Algeria: Bucking the Arab Spring
The recent fall of Tripoli to the Libyan rebels came as no surprise to observers of the conflict. Despite setbacks and failures coupled with strong resistance from pro-Muammar Gaddafi elements, the rebels managed to succeed through determination and NATO support. With the fall of Gaddafi, it now seems the Arab Spring has turned to summer, and soon autumn. Yet, a key participant which many seasoned experts thought would be at the very fulcrum of any potential unrest has been absent: Algeria.
Algeria should have been in the grip of great popular demonstrations, with the regime facing the prospect of having to genuinely tackle reform. In fact, we should be hearing more of Algeria during the Arab Spring due to the country's serious socio-economic situation and the total lack of participatory government, coupled with a strong Algerian history of politically motivated protests.
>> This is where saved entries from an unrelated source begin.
DFT results

Zn₂Ag₄CaSr₅ (space group C2/m) / HSE03 / DOS near EF (about ±0.4 eV) 0.714 states/eV per atom
AlVZr₂N₂ (space group Imm2) / HSE (remark: doubtful: it includes the strain energy of another functional's geometry) / enthalpy of formation -0.81 eV atom⁻¹
Bi₂CuRuO₆ (space group R3), P = 2 GPa / GGA-PBEsol (remark: not the ground state; without LO-TO splitting) / highest optical phonon frequency at Γ 591 1/cm
hP12-tungsten diboride / OFR2 / V/N 9.1 Å³/atom [observed: volume 8.91 Å³/atom (diffraction)]
SrCa2PbTe2Se2 (space group P2/m) / HSE (remark: doubtful: it includes the strain energy of another functional's geometry) / energy relative to the composition-weighted average of SrCa₂PbTe₄ and SrCa₂PbSe₄ in their P2/m forms 52.45 meV/atom
HfSc3In4 (space group I4/mmm) / GGA-PBEsol / V/N 21.3 Å³/atom
LaCsSe₂O₈ (space group P-3m1), at the lattice parameters of CsLaS₂O₈ / PBE0 / calculated bandgap 7.07 eV
GaCu₂PSe₄ (space group I-42m) / PET-OMat-S (machine-learned potential) (remark: doubtful: the cell is unstable against strain in DFT) / C11 79.77 GPa / C12 55.46 GPa / C13 50.52 GPa / C33 55.76 GPa / C44 -65.35 GPa
zinc-blende MgSe (space group F-43m), -0.75% biaxial strain in the (110) plane / MS1 / V/N 26.3 Å³/atom
Zr₃HfN₄ (space group Pmmm) / SOGGA11 / DOS near EF (about ±0.2 eV) 0.309 states/eV per atom / G_VRH 176.2 GPa / E_Hill 433.2 GPa / Poisson's ratio from the Hill-averaged bulk and shear moduli 0.230 / speed of sound (longitudinal, polycrystalline) 7.479 km/s / aggregate shear-wave velocity VS 4.431 km/s
Ca₂RbCl₅ (space group Immm), P = 1.5 GPa / r2SCAN+D3(BJ) / total (electronic + ionic) dielectric constant 6.7
AgSb (space group Fm-3m) / DFT-LDA / DOS near EF (about ±0.2 eV) 0.476 states/eV per atom / mean Fermi speed 11.89 10⁵ m/s / direction-averaged Drude plasma frequency 9.182 eV / ρ0λ averaged over transport directions 7.296 10⁻¹⁶ Ω m²
AlTiNb (space group Imma) / DFT-LDA / DOS near EF (about ±0.2 eV) 0.955 states/eV per atom
AuNi (space group P4/nmm) / HSE (remark: doubtful: the cell isn't fully relaxed) / enthalpy of formation 0.04 eV atom⁻¹
InGa3P2Sb2 (space group Pm) / r²SCAN / V/N 25.6 Å³/atom
Zr₂OS (space group P6₃/mmc) / rSCAN / calculated bandgap 0.00 eV
Zn₂SrBa₃As₂Sb₂ (space group Pm) / r²SCAN / cell parameter a 7.899 Å / length of lattice vector b 4.590 Å / lattice parameter c 9.869 Å / density 4.949 g/cm³ / average nearest-neighbor distance ⟨dNN⟩ 2.740 Å / β angle of the conventional unit cell 106.3 °
Ni₂ZrCd (space group P4/mmm) / PBEsol+DMFT / calculated bandgap 0.00 eV
Pb₆SnSi (space group P3m1) / GGA-PBEsol / DOS near EF (about ±0.2 eV) 0.377 states/eV per atom
In3N2 (space group R-3m) / r2SCAN+D3(BJ) / V/N 15.1 Å³/atom
IrTi (space group Cmmm) / GGA-PBEsol / DOS near EF (about ±0.2 eV) 0.770 states/eV per atom / mean Fermi speed 3.704 10⁵ m/s / G_VRH 81.71 GPa / E_Hill 220.7 GPa / Poisson's ratio from the Hill-averaged bulk and shear moduli 0.351 / speed of sound (longitudinal, polycrystalline) 5.097 km/s
In₅As₂Sb₃ (space group Imm2), -1.5% (001) biaxial strain / HISS / V/N 31.1 Å³/atom
In₄TaHf (space group P4/mmm), +2% equibiaxial strain in (001), other strain components zero / GGA-PBEsol / DOS near EF (about ±0.2 eV) 0.509 states/eV per atom / energy difference ΔE with respect to the unstrained lattice 10.99 meV/atom / ⟨σ∥⟩ (tension positive) 3.821 GPa
RhIrW₂ (space group Cmmm) / r²SCAN / bulk modulus 339 GPa
ZnHgSe₂ (space group P3m1), at the lattice parameters of HgZnS₂ / LC-ωPBE / calculated bandgap 5.57 eV
NiSiGe (space group F-43m) / PBEsol+DMFT / calculated bandgap 0.00 eV
Zn₂KRbP₂ (space group P-3m1) / HSE / calculated smallest direct gap 1.635 eV
Na2MgSnSe4 (space group I-4) / r2SCAN+D3(BJ)-ATM (remark: doubtful: it includes the strain energy of another functional's geometry) / enthalpy of formation -1.06 eV atom⁻¹
BaSiF (space group R-3m) / SevenNet-l3i5 (machine-learned potential) / bulk modulus 41 GPa
cubic CsCdCl3 (space group Pm-3m), +4.5% biaxial strain in the (001) plane / GGA-PBEsol (remark: without LO-TO splitting) / highest optical phonon frequency at Γ 270 1/cm
SnY₂S (space group R-3m) / GGA-PBEsol / elastic Debye temperature θD 242.2 K
W₂NbZrN₄ (space group Pmm2) / GGA-PBEsol / bulk modulus 349 GPa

Algeria has been missing from the media coverage of the Arab spring, and despite some initial protests and self immolations has been largely quiet. This quasi-silence is in part due to Algeria’s bloody history during the 1990s (after the last popular demand for free elections), continued repression by state security services, and popular fear of potential Libyan-style instability.
During the late 1980s, Algeria was rocked by protests and demand for change. Consequently, Algeria became the first Arab country to institute multi-party politics unregulated by government, resulting in a party called Front Islamique du Salut (FIS) gaining the majority of the vote in local and national elections. This resulted in a coup d’etat by the Algerian military, which in turn caused a decade of unchecked, savage, and indiscriminate civil war, claiming the lives of over 150,000 Algerians. Therefore, unlike Tunisia, Egypt, or Libya, the appetite for popular protests in Algeria is tempered by the fact that Algerians know the true brutality of a military crackdown.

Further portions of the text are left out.